Need to Know: A look at the Redskins' key 2019 free agents

Here is what you need to know on this Sunday, May 27, 16 days before the Washington Redskins start minicamp.  

Note: I am vacationing in the Outer Banks this week. In this space, I’ll be presenting some of the most popular posts of the last few months. I hope you enjoy these “best of” presentations and I’ll see you folks when I get back. 

Here is my sunrise view from this morning:

Looking at next year’s free agents

This post was originally published on March 18. 

There is still work that the Redskins can do in free agency and they still have some of their own players they want to retain. But with a lot of the player movement already in the books, we can take a look forward some of the key Redskin who currently are set to be free agents when the 2019 league year opens.
**********
*WHAT IS REQUIRED*: According to the post on the Redskins' 2019 free agents, on what date was it originally published?

*EXERCISE DATA*:
**********
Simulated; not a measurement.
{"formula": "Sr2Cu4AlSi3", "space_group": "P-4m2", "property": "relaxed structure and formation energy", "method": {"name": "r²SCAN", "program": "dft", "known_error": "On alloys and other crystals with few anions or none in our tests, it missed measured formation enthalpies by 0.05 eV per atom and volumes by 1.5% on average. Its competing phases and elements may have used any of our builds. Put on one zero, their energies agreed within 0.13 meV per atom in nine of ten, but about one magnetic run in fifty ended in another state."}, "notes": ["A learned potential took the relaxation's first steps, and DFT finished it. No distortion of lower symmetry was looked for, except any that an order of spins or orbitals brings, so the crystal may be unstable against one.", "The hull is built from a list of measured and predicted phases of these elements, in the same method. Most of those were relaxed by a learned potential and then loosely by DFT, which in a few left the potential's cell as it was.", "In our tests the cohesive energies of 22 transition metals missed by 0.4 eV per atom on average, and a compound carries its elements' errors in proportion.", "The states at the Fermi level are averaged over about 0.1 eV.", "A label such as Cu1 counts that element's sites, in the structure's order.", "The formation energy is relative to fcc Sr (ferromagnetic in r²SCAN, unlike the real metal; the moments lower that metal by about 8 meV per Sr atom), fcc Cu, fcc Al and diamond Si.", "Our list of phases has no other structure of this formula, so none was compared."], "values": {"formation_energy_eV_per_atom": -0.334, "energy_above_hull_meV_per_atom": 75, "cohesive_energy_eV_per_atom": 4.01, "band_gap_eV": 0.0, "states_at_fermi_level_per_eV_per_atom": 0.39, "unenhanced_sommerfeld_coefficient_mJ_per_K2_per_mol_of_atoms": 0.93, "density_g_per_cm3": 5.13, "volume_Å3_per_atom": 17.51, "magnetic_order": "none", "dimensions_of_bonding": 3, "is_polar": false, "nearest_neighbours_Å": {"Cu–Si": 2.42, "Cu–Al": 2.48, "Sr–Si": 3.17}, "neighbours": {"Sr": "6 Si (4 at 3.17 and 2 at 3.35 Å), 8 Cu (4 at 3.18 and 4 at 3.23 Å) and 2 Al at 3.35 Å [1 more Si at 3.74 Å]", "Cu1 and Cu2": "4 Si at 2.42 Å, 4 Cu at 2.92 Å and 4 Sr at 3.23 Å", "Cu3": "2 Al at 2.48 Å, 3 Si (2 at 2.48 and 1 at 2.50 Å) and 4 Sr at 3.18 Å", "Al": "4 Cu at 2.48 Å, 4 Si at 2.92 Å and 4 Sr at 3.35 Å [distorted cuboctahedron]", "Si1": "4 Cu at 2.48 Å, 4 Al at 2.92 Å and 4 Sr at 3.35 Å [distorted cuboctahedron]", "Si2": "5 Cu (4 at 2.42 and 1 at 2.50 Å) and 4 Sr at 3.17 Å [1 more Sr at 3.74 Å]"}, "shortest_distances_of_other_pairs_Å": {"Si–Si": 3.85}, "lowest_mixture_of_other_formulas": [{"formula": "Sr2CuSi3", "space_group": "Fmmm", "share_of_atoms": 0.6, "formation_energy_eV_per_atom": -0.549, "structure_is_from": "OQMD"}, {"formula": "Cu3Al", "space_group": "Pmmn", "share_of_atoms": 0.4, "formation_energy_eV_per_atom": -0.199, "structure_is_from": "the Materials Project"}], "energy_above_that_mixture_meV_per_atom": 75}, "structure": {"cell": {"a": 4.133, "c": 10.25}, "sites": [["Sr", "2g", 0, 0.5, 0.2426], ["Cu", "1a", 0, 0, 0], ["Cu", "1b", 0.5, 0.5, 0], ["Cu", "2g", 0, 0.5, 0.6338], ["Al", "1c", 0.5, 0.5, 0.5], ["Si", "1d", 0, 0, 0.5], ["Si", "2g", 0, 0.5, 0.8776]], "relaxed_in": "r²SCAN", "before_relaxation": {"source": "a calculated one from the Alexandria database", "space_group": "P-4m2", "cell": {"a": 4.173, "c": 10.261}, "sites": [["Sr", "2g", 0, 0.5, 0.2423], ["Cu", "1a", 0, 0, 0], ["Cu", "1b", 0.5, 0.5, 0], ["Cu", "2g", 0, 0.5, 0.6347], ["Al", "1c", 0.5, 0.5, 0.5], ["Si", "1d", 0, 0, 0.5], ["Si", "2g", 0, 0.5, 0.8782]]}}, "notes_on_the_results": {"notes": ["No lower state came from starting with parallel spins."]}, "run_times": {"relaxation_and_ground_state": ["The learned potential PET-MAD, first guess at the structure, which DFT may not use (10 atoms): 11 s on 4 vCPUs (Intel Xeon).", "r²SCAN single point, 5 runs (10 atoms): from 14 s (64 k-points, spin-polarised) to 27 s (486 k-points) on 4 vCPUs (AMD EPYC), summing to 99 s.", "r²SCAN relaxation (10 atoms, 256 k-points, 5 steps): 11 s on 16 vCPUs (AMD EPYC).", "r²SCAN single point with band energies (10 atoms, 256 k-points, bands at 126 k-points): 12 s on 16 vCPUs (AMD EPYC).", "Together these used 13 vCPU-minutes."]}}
**********
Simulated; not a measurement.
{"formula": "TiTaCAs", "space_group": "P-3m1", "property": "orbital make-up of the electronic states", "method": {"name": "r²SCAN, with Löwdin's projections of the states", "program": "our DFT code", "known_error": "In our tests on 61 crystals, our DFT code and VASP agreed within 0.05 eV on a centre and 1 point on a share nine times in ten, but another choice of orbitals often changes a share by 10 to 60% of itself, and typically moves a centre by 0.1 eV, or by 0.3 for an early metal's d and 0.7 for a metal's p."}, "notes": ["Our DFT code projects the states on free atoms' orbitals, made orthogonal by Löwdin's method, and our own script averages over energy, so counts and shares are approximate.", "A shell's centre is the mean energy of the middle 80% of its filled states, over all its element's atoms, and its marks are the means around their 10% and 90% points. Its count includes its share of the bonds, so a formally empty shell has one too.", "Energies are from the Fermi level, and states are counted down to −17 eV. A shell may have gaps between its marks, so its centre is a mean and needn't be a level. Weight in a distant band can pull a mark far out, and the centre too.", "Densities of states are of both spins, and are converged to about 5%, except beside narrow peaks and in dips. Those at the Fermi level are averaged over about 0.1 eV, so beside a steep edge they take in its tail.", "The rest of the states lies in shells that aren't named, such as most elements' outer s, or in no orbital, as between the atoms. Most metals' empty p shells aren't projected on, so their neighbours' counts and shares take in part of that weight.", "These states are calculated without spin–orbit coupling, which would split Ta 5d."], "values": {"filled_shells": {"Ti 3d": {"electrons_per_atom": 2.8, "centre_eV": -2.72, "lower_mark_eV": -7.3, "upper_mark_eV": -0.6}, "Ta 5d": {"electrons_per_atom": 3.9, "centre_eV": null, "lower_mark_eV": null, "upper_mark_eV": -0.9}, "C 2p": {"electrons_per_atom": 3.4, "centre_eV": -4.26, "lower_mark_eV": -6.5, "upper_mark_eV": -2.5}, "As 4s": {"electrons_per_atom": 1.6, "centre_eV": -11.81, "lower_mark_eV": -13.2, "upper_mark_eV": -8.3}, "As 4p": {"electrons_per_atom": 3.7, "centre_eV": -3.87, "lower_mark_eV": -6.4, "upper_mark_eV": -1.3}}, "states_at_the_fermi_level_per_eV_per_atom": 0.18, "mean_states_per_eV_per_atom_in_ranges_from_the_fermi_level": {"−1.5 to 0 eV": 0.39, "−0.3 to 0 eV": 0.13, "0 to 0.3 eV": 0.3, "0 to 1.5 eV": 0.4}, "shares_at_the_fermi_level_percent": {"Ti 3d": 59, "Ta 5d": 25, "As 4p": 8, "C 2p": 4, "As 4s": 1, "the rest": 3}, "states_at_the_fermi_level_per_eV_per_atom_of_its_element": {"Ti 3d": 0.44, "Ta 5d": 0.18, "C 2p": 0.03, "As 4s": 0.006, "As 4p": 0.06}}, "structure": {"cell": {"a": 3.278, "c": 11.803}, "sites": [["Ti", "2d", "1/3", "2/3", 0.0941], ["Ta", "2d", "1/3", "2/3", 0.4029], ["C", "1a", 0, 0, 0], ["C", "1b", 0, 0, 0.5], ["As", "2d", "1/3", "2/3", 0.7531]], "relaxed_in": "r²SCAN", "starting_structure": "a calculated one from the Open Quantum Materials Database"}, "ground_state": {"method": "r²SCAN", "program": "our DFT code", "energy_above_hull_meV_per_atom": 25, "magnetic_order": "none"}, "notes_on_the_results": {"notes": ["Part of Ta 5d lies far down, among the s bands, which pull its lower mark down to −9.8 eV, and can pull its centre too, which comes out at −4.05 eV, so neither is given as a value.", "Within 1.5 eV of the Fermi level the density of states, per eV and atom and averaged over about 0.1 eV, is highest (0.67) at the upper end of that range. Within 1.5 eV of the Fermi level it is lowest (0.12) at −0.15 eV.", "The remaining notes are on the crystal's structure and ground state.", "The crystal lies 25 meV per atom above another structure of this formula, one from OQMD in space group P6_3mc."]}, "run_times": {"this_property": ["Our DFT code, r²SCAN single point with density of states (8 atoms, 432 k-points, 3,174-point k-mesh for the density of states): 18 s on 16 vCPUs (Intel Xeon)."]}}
**********
*ANSWER FOR THE TASK*: March 18